A Line to Shape the Ages

November 24, 2016

Imagine being so influential a writer that a few lines in one of your books, maybe little more than a casual remark to you, ends up shaping complex concepts in culture for thousands of years to come. Wouldn’t any writer or philosopher dream of that? Follow me as we trace a line from the trial of Socrates to tortured artists: It’s time for another journey accompanied by our trusty sidekick, etymology.

 

The writer and philosopher in question is Plato, who wrote about Socrates’ trial; one of the accusations against Socrates were blasphemy or heresy, though really people were just tired of listening to him.
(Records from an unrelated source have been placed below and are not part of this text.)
Relaxed structures from a DFT study of these cases:
- a Se vacancy with added 2 H near the interface of amorphous HfO2 on monolayer WSe2
- a Se vacancy near the interface of amorphous HfO2 on monolayer WSe2

They can include metastable forms and reference structures, such as a clean host or a free molecule. Learned potentials proposed many of the starting structures, and made any amorphous part.

A periodic cell (H10Hf50O104Se31W16), relaxed in r2SCAN+rVV10:
211
Lattice="13.1978 0 0 0 11.4296 0 0 0 20.1295" pbc="T T T"
Se 5.236 0.66 1.528
Se 3.521 3.449 1.544
Se 6.942 3.475 1.465
Se 5.21 6.31 1.512
Se 8.593 6.357 1.524
Se 6.947 9.192 1.512
Se 1.95 0.579 1.626
Se 8.554 0.583 1.562
Se 11.866 0.602 1.624
Se 0.297 3.446 1.604
Se 10.249 3.441 1.567
Se 1.919 6.34 1.593
Se 11.878 6.323 1.585
Se 0.297 9.195 1.615
Se 3.547 9.211 1.559
Se 10.24 9.209 1.594
W 6.915 5.373 3.14
W 5.253 8.245 3.147
W 8.54 2.524 3.187
W 5.253 2.603 3.163
W 3.574 5.353 3.204
W 10.217 5.363 3.214
W 8.559 8.249 3.216
W 3.704 11.036 3.221
W 6.808 11.03 3.169
W 1.963 2.504 3.273
W 11.851 2.501 3.281
W 0.292 5.363 3.262
W 1.96 8.241 3.268
W 11.857 8.218 3.27
W 0.31 11.081 3.306
W 10.191 11.097 3.272
H 5.285 11.165 4.21
H 5.248 1.536 4.473
Se 6.92 3.497 4.815
Se 5.261 6.33 4.786
Se 8.536 6.315 4.838
Se 2.068 0.581 4.917
Se 8.421 0.616 4.859
Se 0.301 3.463 4.939
Se 3.619 3.468 4.89
Se 10.165 3.465 4.894
Se 1.953 6.314 4.9
Se 11.833 6.305 4.931
Se 3.669 9.169 4.904
Se 6.866 9.171 4.866
Se 10.187 9.181 4.926
Se 11.837 0.61 4.965
Se 0.308 9.167 4.955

Socrates claimed that a god or a daimon (not to be confused with the demons of the Christian world) sometimes spoke to him, an inner voice that guided him. For his troubles, he was sentenced to drink a cup of poisonous hemlock, and thus Socrates became one of the only persons whose sarcasm killed him.

 

Unlike his predecessor, Chryssippus, who died from laughing at his own joke. Philosophers.

 

In another work, Plato clarified that gods and daimons are not the same, however; if you imagine a hierarchy of existence with gods on top and humans at the bottom, daimons are the species in between. It was this clarification that posterity just ran wild with.

 

Those analysing Plato elaborated that while gods live in the heavens, daimons live in the air between heaven and earth, which is where mankind lives (remember how Demorgorgon was mistaken as the ruler of the three worlds? Here you have them again). Furthermore, just as Socrates had a daimon whispering to him, guiding him, so did everyone else. The concept of a guardian spirit (quickly becoming a guardian angel in Christian times) was born.

 

 The mental state of my own guardian angel on most days.

 

But the train doesn’t stop here. As Latin replaced Greek as the language of knowledge, daimon was translated; in Latin, it is “genius”. What happened next was that genius became internalised. It was no longer an outside spirit, but the spirit within. Probably as part of the general process in European thinking, where the outside world became more and more demystified, it became weighed, measured, and explained through science, whereas the human being took centre stage in philosophy: the birth of humanism.

 

The reaction to rationalism was romanticism, and they happily took the train to the next station. Genius now became something for the few, the select, the artists: a description of their creative force, their talent, their tortured state of being, which fuels art.

 

 I am so tortured! Look at how tortured I am, surrounded by this gorgeous landscape!

 

Eventually though, the artist, like everything else, lost his pedestal. The meaning of genius became blurred; it went from being a concept to being an ordinary description of something extraordinary. If Socrates were here today, I am sure he would have a venomously sarcastic remark to make, and since you cannot prosecute people for sarcasm anymore, we would all just have to swallow it – like he swallowed that hemlock.